Nowadays the average twentysomething works their way through temporary though deep relationships before permanence happens in the shape of marriage (or something like it).
For 19th century women it wasn’t so easy. So we can forgive, if that is the appropriate word, San Francisco shop worker Flora Shallcross Stone.
To not appear ‘flighty’ it was marriage first and suffer the consequences of any mistake. She had managed to wriggle out of her first marriage to a Lucius Stone by a divorce, but her second go wasn’t much better.
In 1872 aged 21, the pretty and intelligent Flora married a man twice her age and no great catch — from his bearded, dishevelled appearance was described as looking like the poet Walt Whitman auditioning to play King Lear.
The husband was strange in other ways — though he was a genius in his chosen profession, making technological breakthroughs that in many ways contributed to the sum of human knowledge. But he was strange.
His behaviour was brought on by an earlier stagecoach accident where he was thrown out and stove his head in on a rock. It caused a coma that lasted days and serious neurological after effects. How strange? A Brit who made his life in California, he renamed himself no less than five times in his life, searching for a name that channelled his heritage, which he believed descended from England’s king, Edward the Confessor.

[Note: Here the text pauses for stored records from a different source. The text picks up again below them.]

# Neural-network predictions for possibly hypothetical materials

Task: estimate the ML-r2SCAN with HSE06 band edges result for strontium substituting for potassium in K3BP2 (P21/c) (growth conditions most conducive to defect formation) (remark: further charges may be stable).
Answer: defect formation energy of the +1 charge state for E_F at the valence band edge -0.72 eV

Q: What does ML-r2SCAN give for ZnGeSbP (Cc) (at 300 K)?
A: The 100 × κ_C/(κ_P + κ_C) is 0.4.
Compound, Symmetry, Method, Remark, Result
Au(111) in contact with B-terminated AlB2(10−14) (aluminium diboride structure), -, ML-r2SCAN+rVV10, this method failed a lab check, interface separation energy 2.41 J m⁻²
"KNbO3/BaxPb1−xSnO3 (x = 0.5) interface, pseudomorphic on SrTiO3(001)", -, an ML model of a dielectric-dependent hybrid + spin-orbit coupling, this method failed a lab check, conduction band step from KNbO3 to Ba0.5Pb0.5SnO3 0.49 eV
monolayer PtSe2 on TiN(100), -, ML-r2SCAN+rVV10, -, rigid work of separation 1.02 J m⁻²
Na4Tl2Si2Hg3GeS12, No. 119, ML-r2SCAN+rVV10, -, electron effective mass 0.49 mₑ
amorphous (SiO2)0.859(B2O3)0.087(CaO)0.054, -, ML-r2SCAN+rVV10, a learned potential made the glass, mass density (ρ) 2.20 g/cc
amorphous Ge48Te17Se35, -, ML-r2SCAN+rVV10, a learned potential made the glass, modulus of elasticity 28.3 GPa
ZrSiS(001) [P4/nmm]/HfGeO4(001) [I41/a] junction, -, ML-r2SCAN+rVV10, this method failed a lab check, work of separation per unit area 0.47 J m⁻²
1L-Bi2Te3 contacted by Sn(101), -, ML-r2SCAN+rVV10, -, rigid work of separation 0.41 J m⁻²
Ge19S22, No. 38, "ML-r2SCAN+rVV10, quasi-harmonic to first order", -, average linear CTE at 300 K (r2SCAN) 11.9 10⁻⁶/K
Ta2MnCo20B6, No. 225, ML-r2SCAN meta-GGA, -, predicted electronic band gap 0.00 eV
Cr2Sn2O11, No. 155, ML-r2SCAN+U+rVV10, -, K0 31.6 GPa
Y2Rh9B6, P6/mmm, ML-r2SCAN meta-GGA, -, shear modulus 116 GPa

On a personal level the sincerity of his relationship with his wife was always questionable. He went on long trips for his work, spending months away and leaving her alone in his adopted home town of San Francisco. You might say that the inevitable happened. She fell out of love with the absent Lear and fell into love with a handsome rogue, conducting a very public and scandalous affair for best part of a year.
The rascal in question was another emigré, a Scot named Harry Larkyns who passed himself off as a major, though in whose army it was not clear — he claimed to have been with the British army in India and the French in the Franco-Prussian war.
Having spent all his own cash, he first figures in the records for obtaining money by false pretences. Broke, he was forced to labour on the wharves but soon clawed himself out of hard work. Like any con man, he passed himself off as many things, but he seemed to have a literary bent as he talked himself into a job as a theatre critic. He was nothing if not versatile — or possibly a good salesman. In 1873 he sold a play he had written for $500. At the other end of the spectrum he was not averse to taking work mapping mining claims in the Russian River valley.
On Saturday October 17 1874 he was stopping at the superintendent’s house at the Yellow Jacket mercury mine near the resort town of Calistoga when there was a knock at the door at around 8pm.
It was the aggrieved, jealous and very, very angry cuckolded husband of Flora who had found letters revealing the extent of the affair. The husband was in some doubt as to whether his only son was indeed his at all.
The husband had taken the steamer to Vallejo and the train up the valley before hiring a local with a buggy to take him to where Larkyns was. The mining superintendent answered it and finding that the respectable looking gentleman was looking for Larkyns, he called and Harry came to the door. Bad mistake.
Stepping into the lighted doorway, the husband said “this is in reply to the letter you sent my wife” and shot Larkyns through the heart. Larkyns ran back into the house but two or three seconds later he was dead.
Juries in the Napa Valley were used to people shooting one another to death. They had a pretty robust sense of right and wrong; of who was guilty and who was not. To them it seemed that Harry was a cad and deserved the righteous laying on of vengeance that the murderer had in store for him. So despite the judge throwing out the husband’s plea of insanity, they still set him free.
The Lake County Bee was one of many newspapers which did not agree. “The verdict certainly is neither in accordance with law nor evidence, and affords a bad precedent.”
There was no reconciliation. Flora separated from the man and again filed for divorce. He left for South America on a photographic assignment.
Flora lasted just till July of 1875 and then died.
Who was this killer? He was famous pioneer of photography, Eadweard Muybridge, the man whose work on animal locomotion settled the dispute on horse’s gallop, who invented a form of moving picture and whose photography of the American West secured for him yet another place in history.
Few remember he was also a cold blood murderer.